You may be familiar with the "gig economy". It's usually characterized by independent drivers for Lyft, Uber and other "ride hailing" services that have replaced taxis in much of the United States and in other countries. Driving for these companies is marketed as being able to set one's own work schedule, and having the flexibility to within minutes change it when needed; being rated by customers on one's performance, and being rewarded by customers who pay attention to performance ratings; an opportunity to meet and chat with people who may be interesting; and perhaps other plusses. Critics point out that these are low-wage jobs without benefits, that some gig economy companies do not treat their employees well, and there is no career pathway. Some drivers choose gigs between having regular, full-time jobs that do have benefits, or to supplement their incomes.
Here's a gig that you may not have heard of, being a "phone farmer". This gig -- entirely legal if you play by the rules -- allows one to set up a bank of low-cost cell phones in a room, for example in your apartment. it requires some supervision of the phones, and a high degree of comfort with cell phone technology but, by contrast, it is not hard work, and doesn't require driving in bad weather. Phone farmers are paid when their phones log on to websites and "watch" ads. Apparently some phone farmers have fully automated the process and can literally make money while they sleep. Phone farming helps websites build their ad "hits" and thus their reputation with advertisers, and it brings in a little extra income to the phone farmer.
"Netflix thought I was four different people. I was being paid through an app to watch its trailers over and over again, racking up digital points I could eventually trade for Amazon gift cards or real cash. But rather than just use my own phone, I bought four Android devices to churn through the trailers simultaneously, bringing in more money."
"I made a small 'phone farm,' able to fabricate engagement with advertisements and programs from companies like Netflix, as well as video game trailers, celebrity gossip shows, and sports too. No one was really watching the trailers, but Netflix didn't need to know that. The goal was to passively run these phones 24/7, with each collecting a fraction of a penny for each ad they 'watched.' " Source: https://www.vice.com/en_us/article/d3naek/how-to-make-a-phone-farm?utm_source=pocket&utm_medium=email&utm_campaign=pockethits
You can read more about America's DIY phone farmers here.

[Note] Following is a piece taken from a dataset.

First-principles data

Formula; Space group; Functional; Result
AsNb2P; Pmc21; PBEsol; "arithmetic mean of the Voigt and Reuss shear moduli 90.37 GPa; Hill Young's modulus E_H 228.2 GPa; Poisson's ratio ν_H in the Hill approximation 0.263; longitudinal wave velocity of the polycrystalline aggregate 6.216 km s⁻¹; transverse wave speed c_T in a polycrystalline solid 3.526 km s⁻¹; θ_D^el 457.0 K"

There is a chance that some of your students are ride hail drivers, some may be phone farmers, and some may do hair braiding or nail gigs. Do you know how your adult learners earn money or extra money from the gig economy? Do they know how others in their class earn money? If some are part of the gig economy, why? What do they see as the benefits? What are the challenges or drawbacks? Do they consider any of their gig jobs in terms of the amount of non-renewable resources it might use? (After reading the "America’s DIY Phone Farmers" article I wondered how much electricity these phone farms might use and if, in addition to an increased electric bill reducing one's profit, anyone doing phone farming had considered the impact on the planet. Are there other ethical issues that those who participate in the gig economy should consider?
How would a gig economy conversation be useful in an ABE, ESL/ESOL or HSE class? It could be a great way to develop arguments for writing or critiquing an essay on the pros and cons of the gig economy in general or about particular gig jobs. The discussion could, for some, be an engaging way to practice English speaking and listening skills. Could some lessons include numeracy or mathematics? How about science? How about social sciences?
Let's hear about your own experience working in the gig economy, your students' experiences, or ways that as a teacher you might use "the gig economy" as a topic for some lessons. Do you see any opportunities for project-based learning, for example for scientifically experimenting, i.e. identifying a question, and collecting and reporting data on one's gig job experiment?
David J. Rosen
I just finished an educational gig. While for me it was a 'side job,' for others it wasn't, and for some the termination of the job was stressful...
I also know somebody who started driving for Lyft... and then their car broke down. Predictable given suddenly they were driving a whole lot more, but they hadn't budgeted for that. It's "the whole motor is broken" so ... now they're *renting* from Lyft. I know a friend who has a friend who did that with Uber and ended up going into debt and the car being repossessed. I pray that Lyft is better but wish I had better advice for them...
The book _Lower_Ed_ has lots of discussion about how this and the way education is structured keep shifting the burdens and risks onto the folks trying to make a living in the world and away from their employers.